The recent death of a young Florida boy has been a wake-up call for many homeowners about the importance of securing septic tank lids.

The boy disappeared during a family birthday party at a park in Jacksonville, and his body was found inside a septic tank that evening.

The boy’s death started an investigation by TV reporters into septic tank safety, and a promise from the Jacksonville mayor to standardize all the tank lids in city parks.

Florida regulations require tanks to be covered so that manholes are resistant to tampering, vandals, and children. Tanks can be secured with either:

  • A lock
  • A lid weighing at least 58 pounds
  • A lid that requires special tools to open

The TV reporters visited parks and boat ramps, where they found inconsistencies with the tank covers and their fasteners.

  • There were tank covers made with a variety of different materials; some were plastic, others fiberglass, and some metal.
  • The fasteners on the tank lids varied also; some had padlocks, and others were bolted shut. At one park, the bolts that were supposed to secure the lid had corroded, making it easy to open.
  • Many parks had more substantial security measures, including lids with padlocks, and in a few cases, access to the openings was inside buildings that were not open to the public.

This is why the lids, and their fasteners, need to be standardized throughout the city – to ensure safety in all parks by securing septic tank lids.

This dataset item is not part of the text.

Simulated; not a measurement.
{"formula": "Ti6Rh5Au", "space_group": "Immm", "property": "magnetic moments under pressure", "method": {"name": "r²SCAN, from cells of slightly less and more volume with the shape and atoms relaxed, at 0 K", "program": "dft", "known_error": "In our tests of r²SCAN on three strongly magnetic metals, the net moment's fall with pressure was within 12% of the measured one in two of them, but three times too small in YFe₂, and in 29 crystals whose d ln m/d ln V was 1 or more, another meta-GGA found no magnetic order in half, and typically differed by a factor of two in the rest."}, "notes": ["The values leave out spin–orbit coupling."], "caution": "Some of these results are doubtful; see the notes after them.", "structure": {"cell": {"a": 4.101, "b": 7.156, "c": 12.29}, "sites": [["Ti", "4g", 0, 0.2347, 0], ["Ti", "8l", 0, 0.2572, 0.3304], ["Rh", "2b", 0, 0.5, 0.5], ["Rh", "4i", 0, 0, 0.1696], ["Rh", "4j", 0.5, 0, 0.3372], ["Au", "2c", 0.5, 0.5, 0]], "relaxed_in": "r²SCAN", "starting_structure": "a calculated one from the Alexandria database"}, "values": {"log_moment_slope_with_log_volume": 1.86, "hydrostatic_bulk_modulus_GPa": 195}, "ground_state": {"method": "r²SCAN", "program": "dft", "energy_above_hull_meV_per_atom": 48, "magnetic_order": "antiferromagnetic"}, "notes_on_the_results": {"notes": ["With 2% less and more volume (steps of 0.02 in ln V), and the shape and atoms relaxed, in the same magnetic order, the pressure changes by +4.07 and −3.71 GPa, which is a bulk modulus of 195 GPa. Each 1% of volume changes a by 0.36%, b by 0.29% and c by 0.35%.", "The integral of the spin density's size, which is 0.27 μB per atom, changes by −3.64% when squeezed and by +3.80% when stretched, so d ln m/d ln V is 1.86.", "A small strain leads to a lower energy, so the structure may be unstable, and these results are for it with its symmetry kept.", "The remaining notes are on the crystal's structure and ground state.", "DFT often gives a metal weak moments that the real one lacks, so this one's may not be real."]}, "run_times": {"this_property": ["r²SCAN relaxation in a fixed cell, 8 runs (24 atoms, 240 k-points, spin-polarised): from 93 s (2 steps) to 3.7 min (4 steps) on 16 vCPUs (Intel Xeon), summing to 19 min."]}}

The risk extends beyond public property, and includes any homes that have a septic system in their backyards. There are thousands of homes in SW Florida with the same safety issues. If you have a septic system and you are not sure if you are at risk, please reach out to us. As our regular maintenance service, we make sure all parts of your septic system, including the lids are properly fastened.


Have a professional inspect your tank and assess your lid and fastening system.

  • Make sure the lid is secure and in good shape
  • If it is locked with a fastener, make sure the riser is in good shape so the fastener is firmly bedded.
  • Make sure all screws and fasteners are locked in place.

It is best to use stainless steel fasteners, because they will withstand corrosive gases from the tank, as well as salty coastal air.


You can install an extra safety feature – for added protection – in case a tank is ever left open or exposed.

All septic tanks can be inexpensively retrofitted with a safety device. Septic manufacturers offer products that can prevent someone from falling in, such as screens that fit inside a riser, or a locking mechanism that can only be opened with a key.

An accident can happen in a moment, so never leave the lid open or unsecured – even for a minute.